• **WORK INSTRUCTION**: Search the records for the word "shortest" and copy every line in which it occurs.

Dataset entries:
At the PBEsol level, Au$_{9}$InSn$_{2}$ in P2, no. 3 (+2.4% equibiaxial strain in (001)) shows a density of states within about 0.4 eV of the Fermi level of 0.322 states/eV per atom and a mean in-plane stress, positive in tension of 1.923 GPa.
At the PBEsol level, Ba$_{2}$SnTiO$_{6}$ in Fm-3m, no. 225 (P = 3 GPa) shows a volume of 13.1 Å³/atom.
At the PBEsol+D3(BJ) level, TlAlPAs in R3m, no. 160 shows a hole mass (harmonic mean over directions) of 0.084 m_e.
At the HSE06@PBE level, GaAlB$_{2}$N$_{4}$ in Cm, no. 8 shows a calculated band gap of 5.41 eV.
At the HSE06@PBE level, AgAuBr$_{2}$ in P3m1, no. 156 (remark: doubtful: the step to a band edge, which was taken from another method's bands, may not hold here) shows a calculated band gap of 1.09 eV.
At the LDA level, calcium zirconate (CaZrO$_{3}$) in P3m1, no. 156 shows a lattice constant a of 3.526 Å, a lattice constant c of 5.599 Å, a density of 4.940 g/cm³, a mean distance to the nearest neighbour of 2.123 Å, a shortest distance from O to its first shell of neighbours of 1.981 Å and a longest distance from O to its first shell of neighbours of 2.584 Å. When CaZrO3 (perovskite type, Pnma) is measured, the density is 4.621 g/cm³ (X-ray cell volume).
At the PBE level, MgScAlO$_{4}$ in R3m, no. 160 (+1.5% equibiaxial strain in (0001)) shows a volume of 11.2 Å³/atom.
According to PBE+D3, ordered ZnS$_{0.5}$Te$_{0.5}$ in R3m, no. 160 (under biaxial strain of +1.6% in the (0001) plane, other dimensions fixed) (remark: without LO-TO splitting) has a highest zone-center phonon frequency of 298 cm-1.
At the MEAM (force field) level, B1 niobium monocarbide (P = 4.5 GPa) shows a volume of 11.7 Å³/atom. Experiment gives NbC (Fm-3m) at ambient pressure a volume of 11.16 Å³/atom (diffraction).
According to MACE-MPA-0 (machine-learned potential), MnFeNi$_{6}$ in P4/mmm, no. 123 (-0.8% equibiaxial strain in (001)) has an energy relative to the unstrained cell of 1.384 meV/atom and a mean in-plane stress, positive in tension of -2.507 GPa.
At the SCAN level, ZrRuSi in P-62m, no. 189 ([1-100]–[11-20] shear strain: +2.25%) shows a density of states within about 0.2 eV of the Fermi level of 0.403 states/eV per atom.
According to revPBE, CoAg in P-6m2 (spins alternating (0001) planes) has a volume of 15.0 Å³/atom.
According to LDA, PdPt$_{2}$NiSi$_{4}$ in Pm, no. 6 has a volume of 13.9 Å³/atom.
At the PET-OMat-S (machine-learned potential) level, AgCuNiIn in F-43m shows a volume of 15.4 Å³/atom.
At the RPBE+SOC level, Zn$_{3}$SeTe$_{2}$ in P-3m1, no. 164 shows a density of states within about 0.2 eV of the Fermi level of 0.369 states/eV per atom.
At the vdW-DF2 level, ordered In$_{0.5}$Ga$_{0.5}$As in P3m1, no. 156 shows a calculated band gap of 0.00 eV. When In0.5Ga0.5As (alloy) is measured, the band gap is 0.8 eV (polycrystal, 100 K, direct, n = 5e16 to 2.5e18 cm-3, photoconductivity).
According to r2SCAN, BaSrCo4O8 in Imm2 has a largest spin moment on one atom of 2.730 μB.
At the EAM (force field) level, C16 Zr2Ni in I4/mcm (+3% biaxial strain in the (001) plane) shows a volume of 18.2 Å³/atom. Experimentally, unstrained Zr2Ni (I4/mcm) has a volume of 18.32 Å³/atom (diffraction).
According to WC, Pd$_{6}$TlBBi in P-6, no. 174 has a density of states within about 0.2 eV of the Fermi level of 0.363 states/eV per atom.
According to PBE, Hf$_{3}$Al$_{3}$C$_{5}$ in P6$_{3}$/mmc, no. 194 (-0.5% equibiaxial strain in (0001)) has a lattice constant a of 3.312 Å, a lattice constant c of 27.55 Å, a density of 8.585 g/cm³, a mean distance to the nearest neighbour of 2.129 Å, a shortest distance from Hf to its first shell of neighbours of 2.275 Å and a longest distance from Hf to its first shell of neighbours of 2.459 Å.
At the PBE+D3(BJ) level, Ge$_{3}$S$_{5}$Se in P3m1, no. 156 shows a formation energy of -0.30 eV/atom.
According to HSE06@PBE, InGa$_{2}$AlP$_{4}$ in Cm, no. 8 (-1% equibiaxial strain in (010)) has a calculated band gap of 2.14 eV.
At the GFN1-xTB (tight binding) level, MoSSe in P3m1, no. 156 (+1.5% equibiaxial strain in (0001)) (remark: doubtful: it relaxed to a cell whose proportions differ from the given one's by over 8%) shows an energy relative to the unstrained cell of 4.425 meV/atom and a mean in-plane stress, positive in tension of 2.414 GPa.
According to MACE-MPA-0 (machine-learned potential), K$_{2}$TaAsO$_{6}$ in Fm-3m, no. 225 has a shear modulus (Hill average) of 122.7 GPa, a Young's modulus (Hill average) of 293.4 GPa, a Poisson's ratio (Hill average) of 0.196, a longitudinal speed of sound in a polycrystal of 7.340 km/s, a transverse speed of sound in a polycrystal of 4.513 km/s and an elastic Debye temperature of 650.2 K.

• **RESULT FOR THIS EXERCISE**:
At the LDA level, calcium zirconate (CaZrO$_{3}$) in P3m1, no. 156 shows a lattice constant a of 3.526 Å, a lattice constant c of 5.599 Å, a density of 4.940 g/cm³, a mean distance to the nearest neighbour of 2.123 Å, a shortest distance from O to its first shell of neighbours of 1.981 Å and a longest distance from O to its first shell of neighbours of 2.584 Å. When CaZrO3 (perovskite type, Pnma) is measured, the density is 4.621 g/cm³ (X-ray cell volume).
According to PBE, Hf$_{3}$Al$_{3}$C$_{5}$ in P6$_{3}$/mmc, no. 194 (-0.5% equibiaxial strain in (0001)) has a lattice constant a of 3.312 Å, a lattice constant c of 27.55 Å, a density of 8.585 g/cm³, a mean distance to the nearest neighbour of 2.129 Å, a shortest distance from Hf to its first shell of neighbours of 2.275 Å and a longest distance from Hf to its first shell of neighbours of 2.459 Å.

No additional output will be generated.